Doing something like this:
async_generator = file_sender(file_path)
async_generator.name = "your_name"
would generate the following error:
AttributeError: 'async_generator' object has no attribute 'name'
We can get around by making a new class inheriting AsyncGenerator
this but it's kind of hackish:
class NamedAsyncGenerator(collections.abc.AsyncGenerator):
name = None
inner_generator = None
def __init__(self, inner_generator: collections.abc.AsyncGenerator, name=None):
self.inner_generator = inner_generator
self.name = name
def asend(self, val):
return self.inner_generator.asend(val)
def athrow(self, typ, val):
return self.inner_generator.athrow(typ, val)
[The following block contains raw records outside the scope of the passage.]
Relaxed structures: GaBNP

In GaBNP, one N atom in 9 was replaced by C, O or S. All runs used one cell of 36 atoms, in which the atoms and the lattice relaxed.

C substituting for N in GaBNP (P-6m2), 1 in 9, spin-polarized, relaxed in PBE+D3(BJ) (VASP):
{"group": "R3m", "cell": {"a": 9.631, "c": 20.067}, "sites": [["B", "9b", 0.2222, 0.1111, 0.2777], ["B", "9b", 0.2222, 0.1111, 0.9444], ["B", "9b", 0.2222, 0.1111, 0.6112], ["C", "3a", 0, 0, 0.7778], ["Ga", "9b", 0.2193, 0.4386, 0.4445], ["Ga", "9b", 0.2218, 0.1109, 0.4443], ["Ga", "9b", 0.2221, 0.4443, 0.7778], ["N", "3a", 0, 0, 0.111], ["N", "3a", 0, 0, 0.4444], ["N", "18c", 0.002, 0.3334, 0.1111], ["P", "9b", 0.1111, 0.2222, 0.2774], ["P", "9b", 0.1111, 0.2222, 0.6112], ["P", "9b", 0.1111, 0.2222, 0.9447]]}

O substituting for N in GaBNP (P-6m2), 1 in 9, relaxed in PBE+D3(BJ) (VASP):
{"group": "R3m", "cell": {"a": 9.602, "c": 19.445}, "sites": [["B", "9b", 0.2221, 0.1111, 0.2765], ["B", "9b", 0.2221, 0.1111, 0.6108], ["B", "9b", 0.2222, 0.1111, 0.9452], ["Ga", "9b", 0.2182, 0.4364, 0.779], ["Ga", "9b", 0.2206, 0.1103, 0.4445], ["Ga", "9b", 0.2217, 0.1109, 0.7776], ["N", "3a", 0, 0, 0.4436], ["N", "3a", 0, 0, 0.7778], ["N", "18c", 0.0015, 0.334, 0.1111], ["O", "3a", 0, 0, 0.1119], ["P", "9b", 0.1111, 0.2222, 0.611], ["P", "9b", 0.1111, 0.2222, 0.9452], ["P", "9b", 0.1111, 0.5556, 0.9437]]}

S substituting for N in GaBNP (P-6m2), 1 in 9, relaxed in PBE+D3(BJ) (VASP):
36
Lattice="4.8857 -2.7572 6.5924 -0.0551 -5.6097 -6.5924 4.7718 2.755 -6.509" pbc="T T T"
P 3.132 -3.767 -9.793
P 6.35 -3.769 -9.755
P 4.739 -0.978 -9.755
B 4.741 -2.838 -9.728
N 4.794 -4.674 -6.629
Ga 4.768 -2.822 -6.614
N 3.177 -1.873 -6.629
N 7.938 -4.667 -6.505
N 6.368 -1.898 -6.473
N 4.755 0.846 -6.505
S 1.607 -4.647 -6.122
P 6.411 -3.728 -3.255
P 4.805 -0.947 -3.255
P 4.791 -6.523 -3.235
B 3.188 -5.594 -3.192
P 3.188 -3.734 -3.195
B 1.578 -2.804 -3.192
B 4.8 -2.804 -3.214
B 8.019 -2.803 -3.198
P 1.575 -0.952 -3.235
P 8.018 -0.945 -3.22
B 6.41 -0.017 -3.198
B 6.409 -5.589 -3.066
B 3.192 -0.017 -3.066
Ga 6.429 -5.362 -0.465
Ga 3.399 -0.114 -0.465
Ga 3.202 -5.568 -0.05
N 4.796 -4.63 -0.047
Ga 1.608 -2.805 -0.05
Ga 4.822 -2.791 -0.022
Ga 8.028 -2.797 0.009
N 3.216 -1.894 -0.047
Ga 9.47 -0.108 -0.009
Ga 6.42 -0.011 0.009
N 6.429 -1.863 0.058
B 4.855 -2.772 3.388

that you would use like this:
async def file_sender(file_name):
async with aiofiles.open(file_name, "rb") as f:
chunk = await f.read(64 * 1024)
while chunk:
yield chunk
chunk = await f.read(64 * 1024)
async_generator = file_sender(file_path)
named_async_generator = NamedAsyncGenerator(async_generator, "your_filename")
data = {
"user": 'user_id',
"file_category": 'product_doc',
"file": named_async_generator,
}
I agree that's it's not really clean and we should consider changing the interface to make this simpler.
@leszekhanusz FYI, your workaround gives error
gql.transport.exceptions.TransportQueryError: {'message': 'Must provide query string.'}
.
Whenever I add the generator "file": named_async_generator
in the input parameter, it gives this error. But it works when I use it like this "file": io.BytesIO(open(filepath, "rb").read())
. Unfortunately I upload large files and need to use the generator which is not working.
That error message is coming from the backend.
If you still think there is a problem with gql, either provide a public backend showing the issue, or add another test to gql showing the issue.